Why is effective mass a tensor? So I came across the effective mass concept for solids the other day. It was mentioned that the effective mass is a tensor and may have different values in different directions. However, this is stark contrast to ordinary mass which is direction independent (as far as I know). So how do we physically explain this direction dependence of electrons (holes) mass inside a solid? Is it called "mass" just because it has the dimensions of mass? Or is it just a mathematical tool without any physical significance?
 A: Effective mass $m_{\ast}$ is just a constant that shows up in the dispersion relation $\epsilon(\mathbf{k})$ of an energy band. Consider a one-dimensional band with dispersion $\epsilon(k)$. Expanding near a minimum of $\epsilon$
\begin{align}
\epsilon(k) \approx \epsilon_0 + \frac{\hbar^2 k^2}{2m_{\ast}}
\end{align}
It's defined by analogy to the quantum mechanical energy of a free particle of mass $m$,
\begin{align}
E(k) = \frac{\hbar^2 k^2}{2m}.
\end{align}
For example, consider a one-dimensional tight-binding model with dispersion
\begin{align}
\epsilon(k) = -2 t\cos(ka).
\end{align}
Taylor expanding $\epsilon$ near $k=0$ we get
\begin{align}
\epsilon(k)\approx -2t + tk^2 a^2.
\end{align}
so that the effective mass is
\begin{align}
m_{\ast}= \frac{\hbar^2}{2ta^2}.
\end{align}
In higher dimensions, the dispersion relation can be more complicated. If the dispersion is isotropic (the same in every direction), then
\begin{align}
\epsilon(\mathbf{k}) = \epsilon_0 + \frac{\hbar^2 |\mathbf{k}|^2}{2m_{\ast}}.
\end{align}
However, you could have a dispersion where the constants in front of different components of $\mathbf{k}$ are different, e.g.
\begin{align}
\epsilon(\mathbf{k}) = \frac{\hbar^2}{2}\left(\frac{k_x^2}{m_x} + \frac{k_y^2}{m_y}\right)
\end{align}
Such a dispersion could arise from, e.g., a tight-binding model in which the hopping parameters or lattice constants in each direction are different.

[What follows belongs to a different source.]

DFT results

According to PBEsol, LiMn₂O₃ (space group C2/c) (+1% equibiaxial strain in (100)) (remark: not the ground state) has a total magnetic moment per atom of 1.33 μB/atom. At the LDA level, CaCuV₄O₁₂ (space group P1̄) (+0.75% equibiaxial strain in (001)) shows a total magnetic moment per atom of 0.00 μB/atom. At the r2SCAN level, NaNiNO4 (space group Pnma) shows a total magnetic moment per atom of 0.29 μB/atom. According to PW91, Cu₂Mn₂AsPb (space group P4mm) has a total magnetic moment per atom of 1.33 μB/atom. According to r2SCAN, MnBi₂VO₆ (space group C2/c) has a total magnetic moment per atom of 0.60 μB/atom. According to rSCAN, Mn3Co3Sn2 (space group P-4m2) (-2.4% biaxial strain in the (001) plane, other dimensions held) has a total magnetic moment per atom of 1.78 μB/atom. According to r2SCAN, Ti₃Ag (space group Pm3̄m) (-1% equibiaxial strain in (001)) has a total magnetic moment per atom of 0.00 μB/atom. According to r2SCAN0, HfVO₄ (space group P4̄m2) has a total magnetic moment per atom of 0.17 μB/atom. At the PBE level, Ag₂CdMnCl₆ (space group R3) shows a total magnetic moment per atom of 0.50 μB/atom. Measurements on unstrained AlNi3 (Pm-3m) find a saturation moment per atom of 0.0563 μB (magnetization measurement). According to PBEsol, γ′-AlNi₃ (lattice fixed to that of MnNi₃) has a total magnetic moment per atom of 0.17 μB/atom. At the LDA (VWN) level, CoPd₂Ni (space group P4/mmm) shows a total magnetic moment per atom of 0.83 μB/atom. According to LDA+U, a 2D sheet of MnI₂ has a total magnetic moment per atom of 1.67 μB/atom.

You could even have a dispersion with cross-terms between the components of $\mathbf{k}$, e.g.
\begin{align}
\epsilon(\mathbf{k}) = \frac{\hbar^2}{2}\left(\frac{k_x^2}{m_1} + \frac{k_x k_y}{m_2} + \frac{k_y^2}{m_3}\right)
\end{align}
In general, the dispersion (to quadratic order, and dropping the constant) will be
\begin{align}
\epsilon(\mathbf{k}) = \frac{\hbar^2}{2}\sum_{a,b}h_{ab} k_a k_b
\end{align}
for a tensor $h_{ab}$ — the inverse of the effective mass tensor.

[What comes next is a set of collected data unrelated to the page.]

Simulation summary

DFT (LDA) run on BaMg2Bi2 in P-3m1, no. 164 (remark: without LO-TO splitting) finished: highest zone-center phonon = 229 cm-1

| compound | space group | system | method | remark | result |
|---|---|---|---|---|---|
| rhombohedral NiAg2Cu4 intermetallic | R3m | (11-20) surface plane, 5.3 Å film | HSEsol | doubtful: it includes the strain energy of another functional's geometry | surface formation energy 1.2 J/m² |
| Sr2Ni2SbAsN | P1 | - | HSE06 hybrid DFT | - | calculated bandgap energy 0.0 eV |
| monoclinic MnZn11Ga intermetallic | Cm | - | GGA-PBEsol | - | electronic density of states near the Fermi level (within about 0.4 eV) 0.352 states/eV per atom; spin polarization near the Fermi level -22.94 %; largest on-site spin moment 1.979 μB |
| rhombohedral InGa3Al3N7 (indium gallium aluminum nitride) | R3m | neutral gallium vacancy defect (VGa) (site 2 of 3), 42-atom cell | r²SCAN50 | doubtful | calculated width of the largest electronic gap close to E_F 2.585 eV |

A: Your surprise for a tensor mass is originating from a misconception: to assume that the usual point particle mechanics is the "natural" mechanics and everything less usual (i.e. beyond the introductory physics level) requires a special explanation in terms of it.

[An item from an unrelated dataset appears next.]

Computed values

amorphous InGaZnO4 (cooled at 270 K/ps), In atom (bonded to 5 O; 3.43 Å from the defect) at interstitial H (charge +1; as a hydroxyl; nearest metals In at 2.7 Å, Zn at 2.8 Å, In at 2.8 Å, In at 3.1 Å and In at 3.1 Å) / LAK on r²SCAN geometries (remark: such values missed their lab check, which had only other elements; a learned potential made the glass; includes a lasting rearrangement of the glass) / quadrupole coupling C_Q of ¹¹⁵In 308 MHz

Actually things can be stated in a different, more general way. Assuming that a basic tenet of Newtonian mechanics is a linear relation between force and acceleration, taking into account the vector character of both quantities, the most general relation among them should be a tensor relation. It is an experimental fact that for point particles at low energy such a tensor is diagonal and only one parameter is enough. However, even without quantum mechanics, there are cases where the necessity of a more general linear relation shows up. 
One case is that of constrained systems. It is well known that one of the most effective way to deal with them is to use the constraint equations to reduce the umber of degrees of freedom and this is efficiently done within the Lagrangian formalism. The passage from the usual descritpion in  terms of three-dimensional position vectors ${\bf r_i}$ to generalized coordinates $q_{\alpha}$ implies that in general the kinetic energy term has the form 
$$
T = \sum_{\alpha \beta} m_{\alpha \beta}\dot q_{\alpha} \dot q_{\beta}
$$
where $m_{\alpha \beta}$ is a  positive definite matrix.
Also in relativistic mechanics, the relation between acceleration and force may be written as a tensor relation, provided a mass tensor depending on velocity is introduced. 
The common feature of such different systems is the non-alignment between acceleration and force.
It is then not completely weird that the kinetic energy term of a quantum mechanics system could show a similar anisotropy.